We restore terrain data on all bands with VBM3D, Godec, SLrank, and the proposed low-rank based method. Figure 8 and Figure 9 illustrate the experimental results on bands 1 and 4, where two areas of interest are zoomed. These bands are influenced by Gaussian noise, stripes and dead lines. The real image band is given in (a). The restoration results of VBM3D, Godec, SLrank, and the proposed method are illustrated in (b)–(e). It can be seen that the proposed low-rank method has better performance compared with other competing methods. The stripes and dead lines are well addressed and the details of HSI are well preserved. The dead lines and stripes still remains for VBM3D based method.

6. Discussion

In this paper, an HSI-oriented low-rank denoising method is proposed. According to the experimental results, we can see that:

(1) Low-rank based methods including the proposed, Godec based and SLrank based ones can function better compared with VBM3D based method, especially when confronting with missing values (e.g., dead lines or dead pixels, see from Figure 5 to Figure 6 and Figure 8, Figure 9, Figure 10 and Figure 11). This phenomenon implies that low-rank property is a powerful constraint for HSI restoration. In addition, the result is consistent with the fact that clean/noise-free HSI is a low-rank matrix but the noisy and incomplete HSI is not, thus low-rank property can be used to remove the noise as well as fill in the missing values.
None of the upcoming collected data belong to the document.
Relaxed structures: Sn2STe

In Sn2STe, a fraction x of the S atoms was replaced by Se. Every composition used one cell of 8 atoms with 2 of these sites, and the atoms and the lattice relaxed.

Sn2STe (Pmc21), relaxed in r2SCAN (VASP):
{"group": "Pmc2_1", "cell": {"a": 4.176, "b": 4.883, "c": 11.831}, "sites": [["S", "2b", 0.5, 0.2467, 0.4588], ["Sn", "2a", 0, 0.0817, 0.9998], ["Sn", "2b", 0.5, 0.3206, 0.2417], ["Te", "2a", 0, 0.2576, 0.7538]]}

Sn2STe (Pmc21), relaxed in PBEsol (VASP):
{"group": "Pmc2_1", "cell": {"a": 4.181, "b": 4.609, "c": 11.583}, "sites": [["S", "2b", 0.5, 0.2548, 0.4627], ["Sn", "2a", 0, 0.0986, 0.0028], ["Sn", "2b", 0.5, 0.2903, 0.2402], ["Te", "2a", 0, 0.2565, 0.7485]]}

Sn2STe (Pmc21), relaxed in LDA (GPAW):
{"group": "Pmc2_1", "cell": {"a": 4.136, "b": 4.55, "c": 11.438}, "sites": [["S", "2b", 0.5, 0.2563, 0.4629], ["Sn", "2a", 0, 0.0996, 0.0038], ["Sn", "2b", 0.5, 0.2923, 0.2388], ["Te", "2a", 0, 0.2555, 0.7486]]}

Sn2STe (Pmc21), relaxed in SCAN+rVV10 (VASP):
{"group": "Pmc2_1", "cell": {"a": 4.154, "b": 4.736, "c": 11.683}, "sites": [["S", "2b", 0.5, 0.258, 0.4607], ["Sn", "2a", 0, 0.0847, 0.0026], ["Sn", "2b", 0.5, 0.3062, 0.2406], ["Te", "2a", 0, 0.256, 0.7502]]}

Sn2STe (Pmc21), relaxed in optB88-vdW (SIESTA):
{"group": "Pmc2_1", "cell": {"a": 4.313, "b": 4.743, "c": 12.058}, "sites": [["S", "2b", 0.5, 0.2608, 0.4636], ["Sn", "2a", 0, 0.0979, 0.9971], ["Sn", "2b", 0.5, 0.3081, 0.2437], ["Te", "2a", 0, 0.2491, 0.7496]]}

Sn4SeSTe2 (Pm), relaxed in r2SCAN (VASP):
{"group": "Pm", "cell": {"a": 4.871, "b": 4.223, "c": 11.945, "beta": 90.47}, "sites": [["S", "1b", 0.7554, 0.5, 0.961], ["Se", "1b", 0.2589, 0.5, 0.4611], ["Sn", "1a", 0.0845, 0, 0.9989], ["Sn", "1a", 0.898, 0, 0.4977], ["Sn", "1b", 0.3285, 0.5, 0.2343], ["Sn", "1b", 0.6748, 0.5, 0.7461], ["Te", "1a", 0.2531, 0, 0.7569], ["Te", "1a", 0.7467, 0, 0.2523]]}

Sn4SeSTe2 (Pm), relaxed in PBEsol (VASP):
{"group": "Pm", "cell": {"a": 4.584, "b": 4.23, "c": 11.664, "beta": 90.18}, "sites": [["S", "1b", 0.7445, 0.5, 0.9651], ["Se", "1b", 0.2691, 0.5, 0.4647], ["Sn", "1a", 0.0987, 0, 0.0019], ["Sn", "1a", 0.8791, 0, 0.5028], ["Sn", "1b", 0.3005, 0.5, 0.2313], ["Sn", "1b", 0.7065, 0.5, 0.744], ["Te", "1a", 0.2515, 0, 0.75], ["Te", "1a", 0.7502, 0, 0.2484]]}

Sn4SeSTe2 (Pm), relaxed in LDA (GPAW):
{"group": "Pm", "cell": {"a": 4.53, "b": 4.184, "c": 11.524, "beta": 90.12}, "sites": [["S", "1b", 0.7429, 0.5, 0.9655], ["Se", "1b", 0.2698, 0.5, 0.4644], ["Sn", "1a", 0.0994, 0, 0.0028], ["Sn", "1a", 0.8786, 0, 0.5037], ["Sn", "1b", 0.3034, 0.5, 0.2298], ["Sn", "1b", 0.7039, 0.5, 0.7431], ["Te", "1a", 0.2505, 0, 0.7502], ["Te", "1a", 0.7515, 0, 0.2486]]}

Sn4SeSTe2 (Pm), relaxed in SCAN+rVV10 (VASP):
{"group": "Pm", "cell": {"a": 4.762, "b": 4.196, "c": 11.767, "beta": 90.23}, "sites": [["S", "1b", 0.7479, 0.5, 0.9637], ["Se", "1b", 0.2626, 0.5, 0.4608], ["Sn", "1a", 0.0882, 0, 0.0026], ["Sn", "1a", 0.893, 0, 0.5018], ["Sn", "1b", 0.3222, 0.5, 0.2289], ["Sn", "1b", 0.6859, 0.5, 0.7443], ["Te", "1a", 0.2524, 0, 0.7547], ["Te", "1a", 0.7479, 0, 0.2514]]}

Sn4SeSTe2 (Pm), relaxed in optB88-vdW (SIESTA):
{"group": "Pm", "cell": {"a": 4.729, "b": 4.361, "c": 12.165, "beta": 90.24}, "sites": [["S", "1b", 0.738, 0.5, 0.9665], ["Se", "1b", 0.2742, 0.5, 0.4653], ["Sn", "1a", 0.0972, 0, 0.9961], ["Sn", "1a", 0.8837, 0, 0.4961], ["Sn", "1b", 0.3197, 0.5, 0.2356], ["Sn", "1b", 0.6862, 0.5, 0.7487], ["Te", "1a", 0.242, 0, 0.7513], ["Te", "1a", 0.7589, 0, 0.2486]]}

Sn2SeTe (Pmc21), relaxed in r2SCAN (VASP):
{"group": "Pmc2_1", "cell": {"a": 4.27, "b": 4.858, "c": 12.067}, "sites": [["Se", "2b", 0.5, 0.2558, 0.4634], ["Sn", "2a", 0, 0.1062, 0.9965], ["Sn", "2b", 0.5, 0.3319, 0.239], ["Te", "2a", 0, 0.2496, 0.7552]]}

Sn2SeTe (Pmc21), relaxed in PBEsol (VASP):
{"group": "Pmc2_1", "cell": {"a": 4.278, "b": 4.562, "c": 11.761}, "sites": [["Se", "2b", 0.5, 0.2691, 0.4672], ["Sn", "2a", 0, 0.1223, 0.0013], ["Sn", "2b", 0.5, 0.3037, 0.2356], ["Te", "2a", 0, 0.2449, 0.75]]}

Sn2SeTe (Pmc21), relaxed in SCAN+rVV10 (VASP):
{"group": "Pmc2_1", "cell": {"a": 4.256, "b": 4.727, "c": 11.905}, "sites": [["Se", "2b", 0.5, 0.2557, 0.4647], ["Sn", "2a", 0, 0.1196, 0.9991], ["Sn", "2b", 0.5, 0.3157, 0.2366], ["Te", "2a", 0, 0.2527, 0.7536]]}

Sn2SeTe (Pmc21), relaxed in optB88-vdW (SIESTA):
{"group": "Pmc2_1", "cell": {"a": 4.41, "b": 4.718, "c": 12.266}, "sites": [["Se", "2b", 0.5, 0.2736, 0.4679], ["Sn", "2a", 0, 0.1172, 0.9953], ["Sn", "2b", 0.5, 0.3235, 0.2401], ["Te", "2a", 0, 0.2362, 0.7508]]}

(2) Compared with Godec based method which uses a sparsity item and a Gaussian item to represent noise, mixture of Gaussian distribution introduced in the proposed method is more powerful to represent complex noise since it models each pixel independently. Thus, it guarantees the proposed method is more suitable for HSI restoration (e.g., noise varies across band) and obtains better restoration performance, which can be seen from Figure 3, Figure 4, Figure 5, Figure 6, Figure 7, Figure 8, Figure 9, Figure 10 and Figure 11 and Table 1.

(3) Considering the clean image can be decomposed into the multiplication of two matrices which has lower dimensionality than the original clean image, an endmember determination method is used to automatically determine the rank. It can facilitate the parameter initialization of the low-rank based method, whereas Godec based and SLrank methods need to assign the rank number manually.

7. Conclusions

We propose an HSI-oriented low-rank denoising method in this paper. Considering the clean/noisy-free HSI has a low-rank property and HSI is degraded by multiple kinds of noise, HSI restoration is modeled as a low-rank matrix analysis problem. Specifically, we use the mixture of Gaussian to represent multiple kinds of noise and treat clean HSI as a low-rank matrix. A Bayesian low-rank matrix recovery method is then introduced to infer the low-rank denoised HSI from multi-factor affected incomplete HSI. Considering endmember is an important clue to determine the rank number, a geometry-based endmember determination method is further used to initialize the rank number. The proposed method can address complex noise well and restore the missing data effectively. Experimental results verify the superiority of the proposed method on both simulated and real data.